Be careful about spraying copper when your tree has leafed out. It can cause leave damage.
If I were you, I would take a wait and see approach.
If it is psylla, look into how to handle that. If you spray oil, it needs to be summer oil.
Well, I managed to even stump my local extension office (U of MN). They said they haven’t seen the combination of cupping, curling, and the blackening previously. They said it does not look like traditional fireblight, but we should test. So, I am sending in a sample for testing.
Another thought: any chance this is damage from Neem/the holistic spray I just used on Sunday? Maybe hitting the tender new leaves just emerging was too much? I happened upon the below video and the similarities are notable: Has Neem Oil DAMAGED your plants? Comment below. - YouTube
Many pears are sensitive to neem oil; karanja oil is sometimes used on pears instead of neem for this reason. I burned the heck out of figs with some neem oil once.
Could well be the problem.
We should have asked you what your “Phillips’s holistic spray” was. It could be burn from neem oil.
Pls let us know what the extension service say.
Neem, liquid fish, kelp, EM-1 effective microbes, and molasses. For reference, everything had just budded out and the blooms were not quite open.
I will report back on what the sample says.
Hoping if this is burn that more leaves pop out since there’s only a handful of open leaves…
My blossom blight tends to show up a bit later than this. More like near petal drop and not when there are buds still not open. This year I had quite a bit of bloom freeze with blackened fruitlets after temps in 20s for many hours.
The resulting damage looks suspiciously like FB had it not been in conjunction with those late freezes. I still have some fruitlets that I’m on the fence about that I haven’t pruned out. I’ve been weighing the risk of FB against the possible damage to future fruiting buds if I prune. Some of these trees have bloomed for the first time ever. I don’t know if my hesitancy makes any sense or not.
I vote for pear psylla. If your lucky they’ll disappear this year after there first cycle. What rootstock is it on? Newer rootstocks give some resistance allowing the tree to bounce back.
I believe OHxF87. Is there any way to treat for Psylla? I’m reading applications of surround?
I had an old tree much heavier infestation than you, I didn’t have any luck. The OHx87 is supposed to be resistant. That is what I replanted with, and haven’t seen them since. Check and see if your variety is susceptible. Regarding the Parker Pear: Insect visitors include pear psylla. Hopefully you just have visitors.
I had that too. Tips of flowers petals turn black ,so did some leafs too. Anytime when I see black on the pears makes my heart skip a beat.
I saw this branch on my pear this morning , it looks like the F word. I cut it off without delay.

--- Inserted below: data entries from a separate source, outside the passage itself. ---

Simulation summary

[r²SCAN] VFeCaO₅ [Pbam]: ΔHf = -2.54 eV atom⁻¹
[r²SCAN] La2GeAs [I41/amd]: shear modulus μ = 27 GPa, elastic modulus = 72 GPa
[r²SCAN] scandium metaphosphate [R32]: average volume per atom = 18.0 Å³/atom [lab value: ScP3O9 (I-43d): volume 14.24 Å³/atom (diffraction)]
[HSE] FeCsF₄ [P4/mmm]: spin-alignment-induced bandgap narrowing in HSE06 = 1.19 eV, HSE06 band gap Eg for ferromagnetic ordering = 3.71 eV
[GGA-PBE] Hf₅Ca₂O₁₂ [P1], no spin: average volume per atom = 12.8 Å³/atom
[HSE] MgLiRb₂Cl₅ [P4/mmm]: calculated minimum direct energy gap = 5.56 eV
[r²SCAN] ReBe2BC [P63/mmc], no spin: ΔHf = -0.08 eV atom⁻¹
[r²SCAN+rVV10] PtBaK₂Se₅ [P2₁/m], no spin: mass density = 5.25 g/cm³, cohesive energy Ec = 3.76 eV atom⁻¹
[DD-r²SCANH with spin-orbit coupling] rock salt silver monobromide [Fm3̄m]: calculated bandgap = 2.60 eV [lab value: band gap 2.5 eV (powder, UV-vis diffuse reflectance)]
[r²SCAN] Au₂MnGd [R3̄m]: largest site-resolved magnetic moment = 7.15 μ_B, magnetization = 0.43 T, spin polarization ratio at the Fermi energy (absolute value) = 25 %, E(lowest non-FM order) − E(FM) = -50.5 meV per magnetic atom
[r²SCAN+rVV10] Rb₂CsP [P6₃/mmc]: net magnetic moment μ = 0.00 μ_B/atom
[r²SCAN+U] t-lanthanum orthovanadate: calculated minimum direct energy gap = 3.50 eV
[r²SCAN+rVV10] uranyl dihydroxide [Aea2]: mass density = 6.00 g/cm³, decomposition energy ΔEd (compound minus competing phases) = 62 meV atom⁻¹, cohesive energy Ec = 5.41 eV atom⁻¹ [lab value: UO2(OH)2 (β, Pbca): density 5.67 g/cm³]
[r²SCAN] RuCa₂H₆ [Fm3̄m]: mass density = 3.35 g/cm³, decomposition energy ΔEd (compound minus competing phases) = -265 meV atom⁻¹, cohesive energy Ec = 3.43 eV atom⁻¹ [lab value: density 3.32 g/cm³ (fluorite-type metal lattice)]
[GGA-PBE] SiB₂O₅ [C2]: net magnetic moment μ = 0.00 μ_B/atom
[r²SCAN+rVV10] InTl₆As₃ [P2₁/m]: net magnetic moment μ = 0.00 μ_B/atom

Simulation summary

Formula  System  Method  Result
third transition state in the aqueous cleavage of the Si-O bond of Si(OH)2F-OSiH3 (a cluster model of SiO2) by acid hydrolysis with H3O⁺  4 further explicit waters, etchant at 1 mol/L, associative path; at this point: H transfer  ωB97M-V/SMD//B3LYP-D4  Wiberg bond order between the central Si and the leaving O 0.45; IAO net charge q(Si) of the central atom 1.92 e; net atomic charge of the leaving O from IAO population analysis -0.91 e
intermediate in the aqueous cleavage of the Si-O bond of SiH-O at a corner of the cage Si4O6, whose other corners bear H (a cluster model of hydrogen silsesquioxane) by HF  3 further explicit waters, etchant at 1 mol/L, associative path; at this point: adduct  ωB97M-V/SMD//B3LYP-D4  Wiberg bond order between the central Si and the leaving O 0.62; IAO net charge q(Si) of the central atom 1.63 e; net atomic charge of the leaving O from IAO population analysis -1.00 e; Wiberg bond order of the new Si–F bond 0.43
fourth intermediate in the aqueous cleavage of the Si-O bond of SiF3-OB(OH)3⁻ (a cluster model of borosilicate glass) by water (helped by H3PO4)  3 further explicit waters, etchant at 1 mol/L, associative path; at this point: adduct  ωB97M-V/SMD//B3LYP-D4  Wiberg bond order between the central Si and the leaving O 0.42; IAO net charge q(Si) of the central atom 1.96 e; net atomic charge of the leaving O from IAO population analysis -0.74 e
Si(OH)F2-OSiH3 cluster model of SiO2 at the first transition state of silicon–oxygen bond scission by NH2O⁻ in water  3 further explicit waters, etchant at 1 mol/L, associative path; at this point: Si-O forms and 2 H transfers  ωB97M-V/SMD//B3LYP-D4  Wiberg bond order between the central Si and the leaving O 0.66; IAO net charge q(Si) of the central atom 1.92 e; net atomic charge of the leaving O from IAO population analysis -1.03 e; Wiberg index for the partially formed Si-O bond 0.36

Calculated properties

We ran TPSS on cubic PTO in Pm3̄m, cubic and found that its hole effective mass mh* harmonically averaged over directions is 0.426 mₑ.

DFT results

(Sc_Al)₂ complex at the 180° domain wall lying in the (21$\bar{3}$0) plane of wurtzite AlN, IDB* structure, kink-kink separation 2.5 cells, kink-mediated wall motion using the existing kinks, charge q = 0, defect at (0.333, 0.667, 0) + (-0.667, -0.333, 0) in nonpolar-parent fractional coordinates, areal density 1/(123 Å²) on the wall
functional: r2SCAN on r2SCAN+rVV10 geometries
remark: not checked against measurements
highest overall climb for the wall to pass the defect (easier direction): 1.597 eV
highest overall climb for the wall to pass the defect (harder direction): 1.614 eV
barrier for the same area of wall without the defect: 1.519 eV

(Sc_Ga)₂ complex at the 180° domain wall lying in the (10$\bar{1}$0) plane of wurtzite GaN, inversion boundary IDB* with zigzag structure, defect charge state 0, located at (0.333, 0.667, 0) and (-0.667, -0.333, 0) of the paraelectric parent cell, periodic wall area 99 Å² per defect, wall moved without bending
functional: r2SCAN on r2SCAN+rVV10 geometries
remark: not checked against measurements
highest overall climb for the wall to pass the defect (easier direction): 3.527 eV
highest overall climb for the wall to pass the defect (harder direction): 3.527 eV
barrier for the same area of wall without the defect: 3.418 eV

I don’t see anything going down to the branch. Everything seems isolated to the leaves at present. I assume if it remains so, that likely is not fire blight given that moves?
I also had temps in 70s/80s for a few days in early April before they dropped into the 20s/30s for a week or two. So, I’m wondering if those high temperatures broke dormancy, buds formed, then got some damage with the cold temps.
Possible. Mine was minor damage and in very small area of a tree, Not a tree wide damage. Just a branch , or few clusters.